The world’s consumption of raw materials has shifted from the use of non-renewable materials to renewable materials. Studies on greener epoxidation by using vegetable oils to produce eco-friendly polyol have also increased. Polyols are polymers that contain hydroxyl groups in their structure. They have a relevant commercial value as building blocks, intermediates in organic synthesis, or precursors for production of polyurethane. Epoxidation and hydroxylation are the most widely used methods for the synthesis of polyol because of their low cost and lower environmental impact. However, in previous studies, the typical palm-based polyol produced by this method had low hydroxyl values of less than 200 mg KOH/g, limiting its application in certain polymer formulations such as rigid polyurethane foams.
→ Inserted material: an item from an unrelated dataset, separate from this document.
First-principles data

DFT (r2SCAN) predicts that an As substitutional on O in ferroelectric orthorhombic hafnium(IV) oxide (on the 4a site with 3 Hf + 1 O neighbours at a mean 2.21 Å) has a number of unpaired electrons (q = +5) of 0.0, a number of unpaired electrons (q = +3) of 0.0, a number of unpaired electrons (q = +1) of 0.0, a number of unpaired electrons (q = 0) of 1, a number of unpaired electrons (q = -1) of 0.0 and a local magnetic moment on the As atom in charge state 0, within its PAW sphere of 0.36 Bohr magnetons. transition-state theory on r²SCAN+rVV10 predicts that the reaction MoCl5 → MoCl4* + Cl* at a full inhibitor layer of thiophene (bound by thiophene → C4H3S* + ½ H2; 3.9 per nm²), less one molecule per cell, on bare TiN(100) surface (1.78 nm² cell, gas at 10 Pa) (remark: not checked against measurements; its electronic state is in doubt; with estimated vibrations) has a log₁₀ of the forward reaction rate per surface site (s⁻¹) at 400 °C, back reaction ignored of 4.1. PBEsol ΔSCF on r²SCAN geometries predicts that a Si antisite on the C site neighboring the H interstitial in 4H-carborundum (4H polytype, charge -1, on the C site with 4 Si at 1.89 Å, atom: Si with 4 Si at 2.15 to 2.19 Å, part of the defect) (remark: such values missed their lab check; the frozen core may make Si's shifts 10 to 20% too large) has a ΔEB(Si 2p) relative to the perfect-crystal Si site average of -3.43 eV. PBE0-D3(BJ) predicts that gaseous Hf(MeCp)Br3 has a shortest Hf-C bond length (center to ligand) of 2.458 Å, an upper end of the range of central Hf to ligand C distances of 2.480 Å, a Hf-Br bond distance, center to ligand of 2.493 Å, an IAO net atomic charge on the central hafnium atom of 1.10 e and a Q_Bader of the central Hf of 2.24 e. r²SCAN+rVV10 predicts that the reaction Si-C + H2O → Si-OH + H-C of one molecule with one Si-C bond in Si32C16O48H32 model of organosilicate glass (SiCOH) in which one bridge in four is CH2 (at one 1.86 Å bond picked as typical, with the attacked Si bonded to 3 O and 1 C, and the leaving C to 2 H and 2 Si at angles of 106°, 109° and 117° to the bond) (remark: barely checked against measurements; the glass is a bond-switching model; probably about 0.2 eV too low, to judge by coupled cluster on molecules) has an E(TS) − E(free molecule) − E(empty glass) of 1.87 eV and an energy barrier relative to the most stable pre-reaction complex at the bond of 2.32 eV. LDA + Landauer transport predicts that Ni at the Σ11 (113)[1-10] STGB of Rh (fcc) (substituting for Rh, 2.78 solute atoms per nm²) (remark: the same calculation in r2SCAN missed its lab check on pure metals' clean boundaries; what a magnetic solute adds depends strongly on the functional; the functionals differ on the solute's moment; may not be converged; its magnetic state is unsure) has an additional specific resistance due to the solute of 0.035 fΩ m², an AR of 0.236 fΩ m², a mean electron reflection probability of 35.7 % and a G/A (Landauer) of 1.511 ×10¹⁵ S/m². r²SCAN+rVV10 predicts that the reaction H2O(g) → OH* + H* (dissociative adsorption) at neighbouring atoms of two dimers in one row (bare Ge and bare Ge) on clean Si(001)-(2×1) surface (2.36 nm² cell) (remark: this method missed its lab check on barriers; a state with two lone dangling bonds may have a lower, spin-polarized form; the adsorbed state is at another site) has an activation energy from the adsorbed state of 1.06 eV. PW6B95-D3(BJ)//ωB97X-D3(BJ) gives the reactant complex of the gas-phase protolysis MoH2Cp2 + HCl → MoH2CpCl + CpH (singlet) (remark: not checked against measurements) a H_rel (298 K, separated reactants as zero) of -32.6 kJ mol⁻¹.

The low hydroxyl values are due to no consideration of oxirane stability, which can provide sufficient time for the alcohol to react with epoxide for the formation of polyols. The aim of this study is to produce a polyol-based epoxidized palm oleic acid (PEPOA) with a high hydroxyl value by a novel method, continuous hydroxylation of epoxidized palm oleic acid (EPOA). Starting from raw palm oleic acid (POA), the double bonds are functionalized by introducing epoxy groups and ring-opened to produce hydroxyl groups. The alcohol (methanol) was used as a ring opening reagent. Epoxidation by in situ peracid mechanism via the used of heterogeneous catalyst (titanium dioxide) was applied in this study. The Taguchi method was applied to optimize the epoxidation process for the synthesis of maximum EPOA in terms of oxirane yield and stability as an intermediate product.